POJ——T 2406 Power Strings

http://poj.org/problem?id=2406

Time Limit: 3000MS		Memory Limit: 65536K
Total Submissions: 50627		Accepted: 21118

Description

Given two strings a and b we define a*b to be their concatenation. For example, if a = "abc" and b = "def" then a*b = "abcdef". If we think of concatenation as multiplication, exponentiation by a non-negative integer is defined in the normal way: a^0 = "" (the empty string) and a^(n+1) = a*(a^n).

Input

Each test case is a line of input representing s, a string of printable characters. The length of s will be at least 1 and will not exceed 1 million characters. A line containing a period follows the last test case.

Output

For each s you should print the largest n such that s = a^n for some string a.

Sample Input

abcd
aaaa
ababab
.

Sample Output

1
4
3

Hint

This problem has huge input, use scanf instead of cin to avoid time limit exceed.

• [Work request 1] According to the Power Strings problem, why should scanf be used instead of cin? Explain in one or two sentences.
• [Work request 2]
Using the Power Strings problem, answer these short questions.
(a) What memory limit is given?
(b) What does a line containing a period follow?
(c) What should be printed for each s?

• [The data]
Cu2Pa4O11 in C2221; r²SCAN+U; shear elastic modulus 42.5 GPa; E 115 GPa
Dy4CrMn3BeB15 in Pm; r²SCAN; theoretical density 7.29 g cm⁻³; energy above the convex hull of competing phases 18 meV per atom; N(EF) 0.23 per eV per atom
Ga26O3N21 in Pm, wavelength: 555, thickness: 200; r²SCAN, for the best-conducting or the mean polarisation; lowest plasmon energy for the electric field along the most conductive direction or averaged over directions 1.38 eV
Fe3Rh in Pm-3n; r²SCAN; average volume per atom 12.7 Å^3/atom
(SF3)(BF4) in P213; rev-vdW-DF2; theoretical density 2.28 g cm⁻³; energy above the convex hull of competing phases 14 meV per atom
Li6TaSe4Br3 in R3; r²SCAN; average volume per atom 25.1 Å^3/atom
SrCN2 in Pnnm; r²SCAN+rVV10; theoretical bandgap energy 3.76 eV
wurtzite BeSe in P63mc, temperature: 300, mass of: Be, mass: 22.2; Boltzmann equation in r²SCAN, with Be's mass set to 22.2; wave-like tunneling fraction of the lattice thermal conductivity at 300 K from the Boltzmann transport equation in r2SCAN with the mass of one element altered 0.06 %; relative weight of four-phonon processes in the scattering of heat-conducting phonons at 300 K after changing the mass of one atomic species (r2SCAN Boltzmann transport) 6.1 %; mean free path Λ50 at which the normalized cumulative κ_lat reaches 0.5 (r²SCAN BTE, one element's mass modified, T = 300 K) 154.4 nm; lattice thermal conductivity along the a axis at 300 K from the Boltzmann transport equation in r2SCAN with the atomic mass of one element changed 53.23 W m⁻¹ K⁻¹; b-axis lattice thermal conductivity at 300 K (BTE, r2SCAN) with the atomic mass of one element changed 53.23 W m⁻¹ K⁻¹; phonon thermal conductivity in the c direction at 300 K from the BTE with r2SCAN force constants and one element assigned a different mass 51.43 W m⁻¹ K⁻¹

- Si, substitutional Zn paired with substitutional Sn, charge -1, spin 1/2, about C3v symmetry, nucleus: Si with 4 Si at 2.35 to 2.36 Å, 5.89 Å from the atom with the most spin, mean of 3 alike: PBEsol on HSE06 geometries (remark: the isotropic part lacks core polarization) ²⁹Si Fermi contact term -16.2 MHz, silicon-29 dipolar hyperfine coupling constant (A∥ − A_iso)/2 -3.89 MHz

• [Task solution 1] The problem has huge input, so scanf should be used instead of cin to avoid exceeding the time limit.

• [Task solution 2]
(a) The memory limit is 65536K.
(b) It follows the last test case.
(c) The largest n such that s = a^n for some string a should be printed.